Buhari was elected in March 2015 on an anti-corruption
ticket and has pledged to reclaim billions of dollars allegedly lost to dodgy
dealings and mismanagement. The West African oil giant has endured decades of
endemic corruption, with state funds being secreted abroad by public figures
including ex-military ruler Sani Abacha. The late general, who led Nigeria
between 1993 and his death in 1998, is suspected of looting up to $5 billion in
public funds during his reign. Switzerland recently agreed to return $321
million Abacha had hidden there, though the former ruler may have stored up to
$2.2 billion in European bank accounts.
U.S. Secretary of State John Kerry also pledged in
March that authorities would trace stolen Nigerian funds circulating in the
U.S. financial system, which Kerry said could total “billions of dollars.”

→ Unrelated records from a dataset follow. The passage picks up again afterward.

Task: estimate the HSE06 hybrid DFT result for Cs5HBr3F (Cm, #8) (remark: doubtful: it includes the strain energy of another functional's geometry).
Answer: energy of mixing from Cs5HF4 and Cs5HBr4 in the C2/m structure 27.53 meV/atom

Task: estimate the AM05 result for Cs5HBr2F2 (C2/m, #12) (remark: doubtful: it includes the strain energy of another functional's geometry).
Answer: energy of mixing from Cs5HF4 and Cs5HBr4 in the C2/m structure 40.17 meV/atom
Simulation summary

Crystal	System	Functional	Remark	Intrinsic coercive field for forward switching, from the steepest slope of the energy path [MV/cm]	Intrinsic coercive field from the maximum slope of the switching path, backward [MV/cm]
Zr-substituted wurtzite Al$_{0.75}$Sc$_{0.25}$N (cation-site fraction 6.25%) with compensating cation vacancies (cation-site fraction 2.08%)	fully relaxed, one Al$_{32}$Sc$_{12}$Zr$_3$N$_{48}$ SQS, uniform switching through the layered hexagonal (P6_3/mmc) structure	DFT-LDA	the same calculation in r2SCAN+rVV10 missed its lab check; real films switch at far lower fields	9.1	8.2
polar orthorhombic HfO$_2$ (space group Pca2_1) with 3.12% of the cations replaced by V and 1.56% of the anions replaced by N	unstressed, a single quasi-random Hf$_{31}$VO$_{63}$N supercell, uniform P reversal in which polar and spacer layers trade places	r2SCAN meta-GGA	the same calculation in r2SCAN+rVV10 missed its lab check; real films switch at far lower fields	16.4	16.7
In-substituted polar orthorhombic HfO$_2$ with In on 18.8% of cation sites and 4.69% of the O sites vacant to compensate it	unstressed, a single quasi-random Hf$_{26}$In$_6$O$_{61}$ supercell, uniform P reversal in which polar and spacer layers trade places	DFT (PBEsol)	the same calculation in r2SCAN+rVV10 missed its lab check; real films switch at far lower fields	6.6	3.8
B-doped wurtzite GaN with B on 8.33% of cation sites	(0001)-oriented film at -2% epitaxial strain, biaxial, one Ga$_{44}$B$_4$N$_{48}$ special quasirandom structure, uniform switching through the hexagonal layered (h-BN-type) phase	DFT (PBEsol)	the same calculation in r2SCAN+rVV10 missed its lab check; real films switch at far lower fields	48.9	49.3
polar orthorhombic ZrO$_2$ containing Ge on 6.25% of cation sites and uncompensated V_O on 1.56% of O sites	cell relaxed to zero stress, single Zr$_{30}$Ge$_2$O$_{63}$ SQS, all units switched together via the tetragonal structure	r2SCAN meta-GGA	the same calculation in r2SCAN+rVV10 missed its lab check; real films switch at far lower fields	7.5	8.8
polar orthorhombic (Pca21) Hf0.5Zr0.5O2 with Y on 12.5% of the cation sites and Ta on 12.5% of the cation sites	stress-free, one quasi-random Hf12Zr12Y4Ta4O64 cell, uniform polarization reversal with the polar and spacer layers swapping roles	r2SCAN meta-GGA	the same calculation in r2SCAN+rVV10 missed its lab check; another path to the same state is lower; real films switch at far lower fields	8.6	11.4
wurtzite Al0.75Sc0.25N with In on 4.17% of the cation sites	stress-free, one quasi-random Al34Sc12In2N48 cell, uniform polarization reversal through the layered hexagonal structure	DFT (PBEsol)	the same calculation in r2SCAN+rVV10 missed its lab check; real films switch at far lower fields	15.7	14.9
Sb-substituted polar orthorhombic ZrO$_2$ with Sb on 6.25% of cation sites and 1.56% of the O sites vacant to compensate it	unstressed, a single quasi-random Zr$_{30}$Sb$_2$O$_{63}$ supercell, uniform P reversal in which polar and spacer layers trade places	DFT (PBEsol)	the same calculation in r2SCAN+rVV10 missed its lab check; real films switch at far lower fields	11.1	7.7
polar Pca2₁ HfO$_2$ with cation-site fractions of 6.25% Al and 6.25% Nb	cell relaxed to zero stress, single Hf$_{28}$Al$_2$Nb$_2$O$_{64}$ SQS, all units switched together via the tetragonal structure	r²SCAN+rVV10	this method missed its lab check; the tetragonal structure is distorted; real films switch at far lower fields	11.9	12.6
polar Pca2₁ Hf$_{0.5}$Zr$_{0.5}$O$_2$ with cation-site fractions of 12.5% La and 12.5% Ta	zero stress, one Hf$_{12}$Zr$_{12}$La$_4$Ta$_4$O$_{64}$ SQS supercell, coherent switching, oxygen moving across the cation planes, Pbcm pathway	DFT (PBEsol)	the same calculation in r2SCAN+rVV10 missed its lab check; the polar phase is strongly distorted; real films switch at far lower fields	12.7	14.7
B-doped wurtzite Al$_{0.75}$Sc$_{0.25}$N with B on 8.33% of cation sites	(0001)-oriented film at -1% epitaxial strain, biaxial, one Al$_{32}$Sc$_{12}$B$_4$N$_{48}$ special quasirandom structure, uniform switching through the hexagonal layered (h-BN-type) phase	r²SCAN+rVV10	this method missed its lab check; real films switch at far lower fields	23.8	25.6
polar orthorhombic HfO$_2$ containing Sn on 6.25% of cation sites and uncompensated V_O on 3.12% of O sites	cell relaxed to zero stress, single Hf$_{30}$Sn$_2$O$_{62}$ SQS, all units switched together via the tetragonal structure	DFT (PBEsol)	the same calculation in r2SCAN+rVV10 missed its lab check; the tetragonal structure is distorted; real films switch at far lower fields	15.3	9.2
Zn-Si co-doped wurtzite GaN with 12.5% Zn and 12.5% Si on the cation sites	fully relaxed, one Ga$_{36}$Zn$_6$Si$_6$N$_{48}$ SQS, uniform switching through the layered hexagonal (P6_3/mmc) structure	DFT (PBEsol)	the same calculation in r2SCAN+rVV10 missed its lab check; real films switch at far lower fields	40.3	40.7
wurtzite GaN with La on 8.33% of the cation sites	(0001) film at 0% biaxial strain, one quasi-random Ga44La4N48 cell, uniform polarization reversal through the layered hexagonal structure	r²SCAN+rVV10	this method missed its lab check; real films switch at far lower fields	42.4	40.7
Hf$_{0.5}$Zr$_{0.5}$O$_2$:Ce (Pca2₁, Ce on 18.8% of cation sites)	zero stress, one Hf$_{13}$Zr$_{13}$Ce$_6$O$_{64}$ SQS supercell, coherent switching, oxygen moving across the cation planes, Pbcm pathway	DFT-LDA	the same calculation in r2SCAN+rVV10 missed its lab check; real films switch at far lower fields	14.6	14.3
polar Pca2₁ Hf$_{0.5}$Zr$_{0.5}$O$_2$ with cation-site fractions of 6.25% Ca and 6.25% W	unstressed, a single quasi-random Hf$_{14}$Zr$_{14}$Ca$_2$W$_2$O$_{64}$ supercell, uniform P reversal in which polar and spacer layers trade places	DFT-LDA	the same calculation in r2SCAN+rVV10 missed its lab check; real films switch at far lower fields	10.2	11.8
Y-substituted polar orthorhombic Hf$_{0.5}$Zr$_{0.5}$O$_2$ with Y on 6.25% of cation sites and 1.56% of the O sites vacant to compensate it	(111) epitaxial film, biaxial strain of +3%, alloy modelled by one Hf$_{15}$Zr$_{15}$Y$_2$O$_{63}$ SQS, spatially uniform switching via a tetragonal structure	r2SCAN meta-GGA	the same calculation in r2SCAN+rVV10 missed its lab check; the tetragonal structure is distorted; real films switch at far lower fields	21.6	6.5
La-doped polar orthorhombic ZrO$_2$ (Pca2₁) with La on 6.25% of cation sites, compensating vacancies on 1.56% of O sites, and the dopants filling adjacent cation planes normal to b in turn	mechanically free Zr$_{30}$La$_2$O$_{63}$ cell, single-domain switching, spacer layers turning polar and polar layers nonpolar	DFT-LDA	the same calculation in r2SCAN+rVV10 missed its lab check; real films switch at far lower fields	8.9	6.9
Hf$_{0.5}$Zr$_{0.5}$O$_2$:Ti (Pca2₁, Ti on 12.5% of cation sites)	cell relaxed to zero stress, single Hf$_{14}$Zr$_{14}$Ti$_4$O$_{64}$ SQS, all units switched together via the tetragonal structure	DFT (PBEsol)	the same calculation in r2SCAN+rVV10 missed its lab check; the tetragonal structure is distorted; real films switch at far lower fields	8.7	12.5
Pca2_1 ZrO$_2$:(Y,Ti) with 6.25% Y and 3.12% Ti on the cation sublattice and 1.56% charge-compensating V_O on the O sublattice	cell relaxed to zero stress, single Zr$_{29}$Y$_2$TiO$_{63}$ SQS, all units switched together via the tetragonal structure	DFT-LDA	the same calculation in r2SCAN+rVV10 missed its lab check; real films switch at far lower fields	9.1	8.7
polar orthorhombic (Pca21) Hf0.5Zr0.5O2 with Ga on 6.25% of the cation sites and compensating vacancies on 1.56% of the O sites	(001) film at 0% biaxial strain, one quasi-random Hf15Zr15Ga2O63 cell, uniform polarization reversal through the tetragonal structure	DFT-LDA	the same calculation in r2SCAN+rVV10 missed its lab check; real films switch at far lower fields	7.0	4.1
Pca2_1 ZrO$_2$:(La,Al) with 6.25% La and 6.25% Al on the cation sublattice and 3.12% charge-compensating V_O on the O sublattice	unstressed, a single quasi-random Zr$_{28}$La$_2$Al$_2$O$_{62}$ supercell, uniform P reversal in which polar and spacer layers trade places	r²SCAN+rVV10	this method missed its lab check; the polar phase is strongly distorted; includes an atom's hop to another site; real films switch at far lower fields	9.5	9.9
wurtzite AlN with Zn on 4.17% of the cation sites and Ta on 2.08% of the cation sites	stress-free, one quasi-random Al45Zn2TaN48 cell, uniform polarization reversal through the layered hexagonal structure	DFT-LDA	the same calculation in r2SCAN+rVV10 missed its lab check; real films switch at far lower fields	25.6	25.5
HfO$_2$ (Pca2₁)	(011)-oriented film under 0% epitaxial (biaxial) strain, coherent switching by the shift-across (SA) path through Pbcm	DFT-LDA	the same calculation in r2SCAN+rVV10 missed its lab check; real films switch at far lower fields	18.7	18.7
{"compound": "free pair of neutral fluorine and arsenic atoms", "system": "lowest electronic state found, unrestricted calculation", "method": "scalar-relativistic r2SCAN", "net number of unpaired spins (1 Å apart)": 2, "net number of unpaired spins (1.1 Å apart)": 2, "net number of unpaired spins (1.2 Å apart)": 2, "net number of unpaired spins (1.3 Å apart)": 2, "net number of unpaired spins (1.4 Å apart)": 2, "net number of unpaired spins (1.5 Å apart)": 2}
{"compound": "free pair of neutral calcium and xenon atoms", "system": "lowest electronic state found, unrestricted calculation", "method": "scalar-relativistic MP2", "remark": "unlike r2SCAN's", "net number of unpaired spins (1.2 Å apart)": 2, "net number of unpaired spins (1.3 Å apart)": 2}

Nigeria’s Information Minister Lai Mohammed said in January that the country
had lost 1.34 trillion naira ($6.8 billion) in stolen public funds between 2006
and 2013.
Nigerians are “becoming impatient” with the process of
repatriating stolen public funds, which has “become tedious,” Buhari said on
Thursday at a meeting in Abuja with the executive secretary of the United
Nations Office for Drugs and Crime (UNODC), Yury Fedotov. “We are looking for
more cooperation from the EU, United States, other countries and international
institutions to recover the nation’s stolen assets,” said the Nigerian
president, specifically mentioning the stolen proceeds from the sale of crude
oil. Nigeria is Africa’s biggest oil producer and the sector accounts for more
than 90 percent of the value of the country’s exports.
In response, Fedotov said that the UNODC would give
Nigeria its support and cooperation in fighting corruption.